Hi all,
I think I know what an RF speech processor is. First I'll describe
what I think it is:
You connect your microphone audio to a little AM or DSB generator,
working at some frequency such as 455 kHz. Then you compress or even
clip that signal to increase the average power output. Probably goes
though some bandwidth limiting filters. After that it gets demodulated
back to audio, and feeds the microphone input of the SSB rig. Since the
compression/clipping/whatever is done at some "intermediate frequency"

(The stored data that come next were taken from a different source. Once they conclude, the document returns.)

Simulation summary

Ca$_2$Sc$_2$CAs$_2$ (space group P$\bar{6}$m2) (using the Sr$_2$Sc$_2$CAs$_2$ cell parameters) was studied in DFT-r2SCAN (remark: doubtful), where its mean density of states in a window of roughly ±0.2 eV centred on E$_F$ equals 0.107 states/eV per atom.
Within DFT-PBEsol, gray antimony (Sb) ((0001) biaxial strain, ε = +1%) (remark: doubtful) is found to have a mean density of states in a window of roughly ±0.2 eV centred on E$_F$ of 0.081 states/eV per atom.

First-principles data

Formula & System & Functional & Remark & ¹⁷O quadrupole coupling constant (C_Q) [MHz] \\
\hline
low-density a-InGaZnO$_4$ model with ρ = 4.75 g·cm⁻³ & O atom (bonded to 1 Ga and 2 Zn; to 1 In, 1 Ga and 2 Zn without the defect; 2.28 Å from the defect) at interstitial H (charge -1; as a hydroxyl; nearest metals Ga at 2.5 Å, Zn at 2.5 Å, Ga at 2.9 Å, Zn at 2.9 Å and Zn at 3.2 Å) & HSE06 on r²SCAN geometries & such values missed their lab check; a learned potential made the glass; metals trap two of the electrons, and in HSE06 such forms are almost never as stable as charge +1; includes a lasting rearrangement of the glass & 4.75 \\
First-principles data

amorphous InGaZnO4 (a-InGaZnO4), O atom (of a hydroxyl; neighbours Ga at 1.83 Å (which has 4 O), Zn at 1.97 Å (4 O); H at 1.003 Å; 1.0 Å from the defect) at interstitial H (charge -1; as a hydroxyl; nearest metals Zn at 2.4 Å, Ga at 2.5 Å, Ga at 2.5 Å, In at 2.7 Å and Zn at 3.2 Å) / HSE06 ΔSCF on r²SCAN geometries (remark: a learned potential made the glass; metals trap two of the electrons, and in HSE06 such forms are almost never as stable as charge +1; includes a lasting rearrangement of the glass; without the cell's charged background, about 0.2 eV higher per unit of positive charge) / core-level O 1s binding-energy shift (relative to its element's mean in the defect-free film) 1.01 eV
CH3C(CH2)CH3* dissociation to CH3C(CH)CH3* + H* at the (111) surface of copper / RPBE//rev-vdW-DF2 (remark: the reactant is unbound in this method, so this means little) / activation barrier from the adsorbed reactant 1.69 eV
β-Si3N4 [P6_3/m, hexagonal], H_i-O_i associate, charge 0, spin 1/2, about C1 symmetry, nucleus: Si with 4 N at 1.72 to 1.76 Å, 2.82 Å from the atom with the most spin / PBEsol on HSE06 geometries (remark: this charge is never the stable one; the isotropic part lacks core polarization) / isotropic ²⁹Si hyperfine coupling a 6.35 MHz / axial ²⁹Si hyperfine coupling b (A∥ = a + 2b) -0.89 MHz
isolated neutral As–Ta diatomic system, lowest-energy state found, separate α and β spatial orbitals / scalar-relativistic r²SCAN / net number of unpaired spins (0.8 Å apart) 0.00 / net number of unpaired spins (0.9 Å apart) 0.00 / net number of unpaired spins (1 Å apart) 2 / net number of unpaired spins (1.1 Å apart) 2 / net number of unpaired spins (1.3 Å apart) 4 / net number of unpaired spins (1.4 Å apart) 4
monoclinic ZrO2 [P21/c], interstitial Mn, in the lowest form on its migration path / DFT (PBEsol) (remark: a rival form or path lies close; not checked against measurements) / relaxation volume (charge +3, Fermi level at the valence band top) 6.8 Å³ / relaxation volume (charge +3, Fermi level at the conduction band bottom) 9.7 Å³
SiI2 surface species on a NbSi2(10-12) slab with silicon termination / rev-vdW-DF2 (remark: the surface itself rearranges; some starts fell apart, so it may be short-lived) / shortest bond from adsorbate I to surface Nb 2.92 Å / shortest bond from adsorbate Si to surface Si 2.45 Å / shortest bond from adsorbate Si to surface Nb 2.75 Å / longest I-Si bond length within the adsorbate 2.84 Å
gaseous Sn(hmds)⁻, anion of: (bis(trimethylsilyl)amido)tin / ωB97M-V//ωB97X-D3(BJ) / ground-state spin multiplicity 3
hydroxylated alpha-phase Al2O3 (0001) with 15.3 × 10¹⁴ bridging OH groups per cm², N atom (bonded to 2 C and Zr) of intact adsorbed Zr(NMe2)4, surface concentration Γ = 0.73 nm⁻² / r²SCAN ΔSCF on r²SCAN+rVV10 geometries (remark: its lab check passed, but had no case like this) / core-level N 1s binding energy (from the vacuum level of the adsorbate-free surface, calibrated to one measured line) 401.50 eV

First-principles data

CaSn2Sb2Te [P4/nmm] was studied in DFT-r2SCAN, where its share of sunlight that a flat surface absorbs equals 26 %, its plasmonic quality −ε1/ε2 at 532 nm equals 0.86, its reflectance at 532 nm equals 73 %, its transmittance of daylight through a film 10 nm thick equals 21 %, its contrast of the reflectance between polarisations at 532 nm equals 5 points and its ratio of the second-greatest to the greatest of the three principal plasma energies equals 1. MgZn7 [P-6m2] was studied in DFT-r2SCAN, where its share of sunlight that a flat surface absorbs equals 16 %, its plasmonic quality −ε1/ε2 at 532 nm equals 1.84, its reflectance at 532 nm equals 86 %, its transmittance of daylight through a film 10 nm thick equals 9 % and its contrast of the reflectance between polarisations at 532 nm equals 2 points.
[HSE06 ΔSCF on r2SCAN+rVV10 geometries] amorphous InGaZnO4 with 6.9 OH per nm², surface In atom (bonded to 4 O, and to C of the adsorbate; 1.4 Å below the adsorbate-free surface's top heavy atom) beside reacted CO (turned into CHO2 (with OH from the slab, on In and Zn)), coverage 0.86 per nm² (remark: its lab check passed, but had no case like this; one small patch, and a learned potential made the glass; the surface is metastable, as it has a lower form; other products may be lower): In 3d5/2 relative binding energy (substrate line set to zero) = 0.68 eV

Simulation summary

bare Cu(100) substrate, ordered monolayer of the phosphonic acid C12H27O3P (R-PO(OH)2 → RPO3H* + ½ H2, R = dodecyl), 5.26 × 10¹⁴ molecules/cm², 2 per cell by r²SCAN+rVV10 on rev-vdW-DF2 geometries (remark: not checked against measurements) → work function of the bare surface 4.66 eV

and then demodulated back down to audio, the IMD "splatter" and
harmonics that are generated, don't get transmitted. Only bandwidth
limited audio goes to the microphone input of the SSB transmitter, and
the SSB transmitter audio stages and RF stages are never driven into
non-linearity. The transmitted signal bandwidth is limited by the usual
crystal or mechanical filters. You get a really dense high average power
signal.
I'm sure I may be wrong in some of the details, yet I'm pretty sure
I've got the basic principle right.
What I don't get is, with DSP used in the transmit section of a
modern rig, can't you write an algorithm running in the DSP system to do
that, and do it better, without resorting to this old technology? I'm
not saying it's bad. When a tried and true method works, it works. Just
seems like this is one of those functions that DSP ought to be able to do.